I’m trying to run my code on multiple processes. It was working before but I updated Atom and it no longer works. I’m getting “failed to precompile” errors when I try to use @everywhere to load a package.
Any tips? The base errors seem to be IOError like “mkdir: file already exists”
2 Likes
Maybe each worker is trying to compile packages concurrently?

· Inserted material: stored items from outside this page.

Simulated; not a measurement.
{"formula": "Ba2LaInS5", "space_group": "Cmc2_1", "property": "Pockels effect", "method": {"name": "r²SCAN perturbation theory for χ⁽²⁾, the Raman tensors and the Born charges, and r²SCAN+rVV10 finite displacements for the vibrations at Γ, in a clamped cell at 0 K and at low optical frequency", "program": "The DFT code, with our own scripts for combining those by Veithen, Gonze and Ghosez's formula", "known_error": "In our tests on ten bulk crystals with gaps over 1.5 eV in r²SCAN, a main entry was typically 16% from the measured one and 0.6 to 1.3 times it, but three or four times off against films of AlN and GaN, and other entries were rougher."}, "notes": ["r is in Voigt's notation, with x, y and z along a, b and c. Symmetry gives the entries that aren't listed, and all change sign in the inverted crystal.", "Each largest value is over all polarisations of the light and directions of the field. The field's sense, which isn't given, is the one that makes r positive, and its parts' signs follow that.", "A field E changes the refractive index n by −n³rE/2.", "The remaining notes are on the crystal's structure and ground state.", "The gap in r²SCAN+rVV10 is typically 20 to 30% too narrow, by our tests."], "values": {"largest_r_pm_per_V": 1.83, "largest_n3r_pm_per_V": 23.1, "largest_n3r_over_the_permittivity_along_the_field_pm_per_V": 1.9, "of_the_largest_r": {"light_polarised": "along b", "field": "along c", "electrons_part_pm_per_V": 0.31, "ions_part_pm_per_V": 1.52, "clamped_permittivity_along_the_field": 12.1, "vibrations_that_give_most": [{"frequency_cm-1": 39, "part_pm_per_V": 2.23, "kinetic_energy": "45% on In, 25% on Ba, 16% on S and 13% on La"}]}, "r_pm_per_V": {"r23": -1.83, "r51": 1.72, "r13": 1.48, "r33": -0.94, "r42": -0.47}, "electrons_parts_pm_per_V": {"r23": -0.31, "r51": 1.36, "r13": 1.27, "r33": -0.39, "r42": -0.32}, "ions_parts_pm_per_V": {"r23": -1.52, "r51": 0.36, "r13": 0.21, "r33": -0.55, "r42": -0.15}, "refractive_indices_for_light_polarised": {"along a": 2.372, "along b": 2.327, "along c": 2.297}}, "structure": {"cell": {"a": 4.232, "b": 18.173, "c": 12.894}, "sites": [["Ba", "4a", 0, 0.1118, 0], ["Ba", "4a", 0, 0.1312, 0.3706], ["La", "4a", 0, 0.2122, 0.6669], ["In", "4a", 0, 0.4569, 0.2416], ["S", "4a", 0, 0.0461, 0.6359], ["S", "4a", 0, 0.2882, 0.0197], ["S", "4a", 0, 0.3214, 0.3154], ["S", "4a", 0, 0.365, 0.6831], ["S", "4a", 0, 0.493, 0.9148]], "relaxed_in": "r²SCAN+rVV10", "starting_structure": "a calculated one from the Alexandria database"}, "ground_state": {"method": "r²SCAN+rVV10", "program": "dft", "energy_above_hull_meV_per_atom": 24, "magnetic_order": "none"}, "notes_on_the_results": {"notes": ["The electrons' response keeps r²SCAN's own gap, which is about 2.0 eV on its k-mesh, though a mesh can miss the band edges. The cell is clamped, as above its acoustic resonances, so the part that a piezoelectric strain adds is left out.", "An assumed error of 0.06 eV/Å² in the force constants could change the largest r by about 0.33 pm/V.", "The product n³r is largest for about the same light and field as r.", "The ratio of n³r to the clamped permittivity along the field is largest for about the same light and field as r."]}, "run_times": {"this_property": ["r²SCAN DFPT Raman tensors and χ⁽²⁾ with their ground state (18 atoms, 20 k-points, 160-point k-mesh for the density and further k-points of its own for the field's response): 5.7 min on 16 vCPUs (Intel Xeon).", "r²SCAN+rVV10 finite-difference Γ-point phonons with their ground state (18 atoms, 40 k-points): 3.9 min on 16 vCPUs (AMD EPYC).", "r²SCAN DFPT permittivity and Born charges with their ground state (18 atoms, 40 k-points, further k-points of its own for the field's response): 45 s on 16 vCPUs (AMD EPYC).", "Together these used 2.7 vCPU-hours."]}}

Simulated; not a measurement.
{"formula": "Y3Ni6Si2", "space_group": "Im-3m", "property": "Bader charges", "method": {"name": "r²SCAN, with Bader's analysis of the density", "program": "our DFT code", "known_error": "In our tests on over 100 crystals, our DFT code's and VASP's mean charges of an element differed by 0.01 e in the median, and by about 0.3 e at most, in perchlorates, where our DFT code's match a calculation with all the electrons."}, "notes": ["A Bader charge is not an oxidation state: in a salt it's usually smaller, and in an alloy it also counts how the atoms share the space.", "Our own script averages the atoms' charges, and gives any maximum of the density on a bond between two like atoms of a non-metal or metalloid to those atoms.", "Electrons between the atoms, as in an electride, count as an atom's unless the density has a maximum there."], "structure": {"cell": {"a": 8.73}, "sites": [["Y", "12e", 0.2877, 0, 0], ["Ni", "24h", 0, 0.3293, 0.3293], ["Si", "8c", 0.25, 0.25, 0.25]], "relaxed_in": "r²SCAN", "starting_structure": "a calculated one from the Materials Project"}, "values": {"mean_charges_e": {"Y": 1.52, "Ni": -0.56, "Si": -0.49}, "mean_basin_volumes_Å3": {"Y": 15.4, "Ni": 13.9, "Si": 17.2}, "electrons_outside_the_atoms_per_formula_unit": 0.25}, "ground_state": {"method": "r²SCAN", "program": "our DFT code", "energy_above_hull_meV_per_atom": 0, "magnetic_order": "none"}, "notes_on_the_results": {"notes": ["The density has maxima away from the nuclei, whose 0.25 electrons per formula unit belong to no atom."]}, "run_times": {"this_property": ["Our DFT code, r²SCAN single point with Bader charges (22 atoms, 7×7×7 k-mesh): 51 s on 4 vCPUs (Intel Xeon)."]}}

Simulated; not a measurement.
{"formula": "LaPaSe4", "space_group": "P4/mmm", "property": "electric field gradients and quadrupole couplings", "method": {"name": "r²SCAN+rVV10", "program": "dft", "known_error": "In our tests on 74 crystals, 83 quadrupole couplings of various elements lay typically 10% from the measured ones, and within 25% four times in five, though small ones can be far off."}, "notes": ["The gradients are for atoms at rest. Vzz is the tensor's principal value of largest size. A coupling is the size of eQVzz/h, for the isotope's tabulated quadrupole moment Q (Stone, IAEA, INDC(NDS)-0833, 2021).", "Spin–orbit coupling is left out, which can move the gradients at and beside Pa. In our tests it moved some heavy elements' by next to nothing, and Bi's in Bi₂Se₃ by over half.", "The remaining notes are on the crystal's structure and ground state.", "Few compounds of Pa have been made, so a missing competing phase is likelier than usual.", "The ground state's two gaps alone don't show whether spin–orbit coupling has inverted the bands.", "With spin–orbit coupling a gap in r²SCAN+rVV10 is usually too narrow, unless the bands are inverted, so it needn't be nearer the real one than the gap without."], "caution": "The crystal's structure or ground state is in some doubt; see the notes after the results.", "structure": {"cell": {"a": 4.858, "c": 6.968}, "sites": [["La", "1a", 0, 0, 0], ["Pa", "1d", 0.5, 0.5, 0.5], ["Se", "4i", 0, 0.5, 0.2659]], "relaxed_in": "r²SCAN+rVV10", "starting_structure": "a calculated one from the Alexandria database"}, "values": {"sites": {"La": {"Vzz_1e21_V_per_m2": -2.29, "asymmetry": 0.0, "Vzz_axis": "along c", "isotope": "139La", "quadrupole_coupling_size_MHz": 11.4, "highest_NQR_line_MHz": 2.44}, "Pa": {"Vzz_1e21_V_per_m2": null}, "Se": {"Vzz_1e21_V_per_m2": -7.43, "asymmetry": 0.66}}}, "ground_state": {"method": "r²SCAN+rVV10", "program": "dft", "energy_above_hull_meV_per_atom": 56, "magnetic_order": "none"}, "notes_on_the_results": {"notes": ["In 10²¹ V/m², Vzz comes out as +6.88 (asymmetry 0.00) at Pa. That isn't given as a value, since the f shell may be partly filled, and this calculation can't be relied on for which of its orbitals are filled.", "The remaining notes are on the crystal's structure and ground state.", "In r²SCAN+rVV10, a gap as narrow as this crystal's is often half the real one, or less."]}, "run_times": {"this_property": ["r²SCAN+rVV10 single point with electric field gradients (6 atoms, 256 k-points): 22 s on 4 vCPUs (Intel Xeon)."]}}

I don’t have a clean solution for this, but you could try using Package
on the master process to precompile the package before attempting @everywhere using Package
. If distributed, you’ll probably want to precompile on just one worker on each host machine before loading on all remote workers.
2 Likes
Thanks, it was Distributed. I ended up deleting all my local packages (.julia/packages) and their compiled (.julia/compiled) files, restarted Julia, precompiled in the main thread, then ran the workers.
Glad its fixed, although maybe its worth mentioning that it couldn’t have been as simple as just this. When you run @everywhere using Package
, Julia is first loading/precompiling the package just on the main process, and only after that is done is it loading on the workers, exactly to avoid such a race condition (this is why it takes 2x as long to load a package when you have workers).
Yes, I haven’t had an issue with local workers on the same machine (presumably because all workers share the same compile location). But won’t a race still exist for remote workers on each remote host?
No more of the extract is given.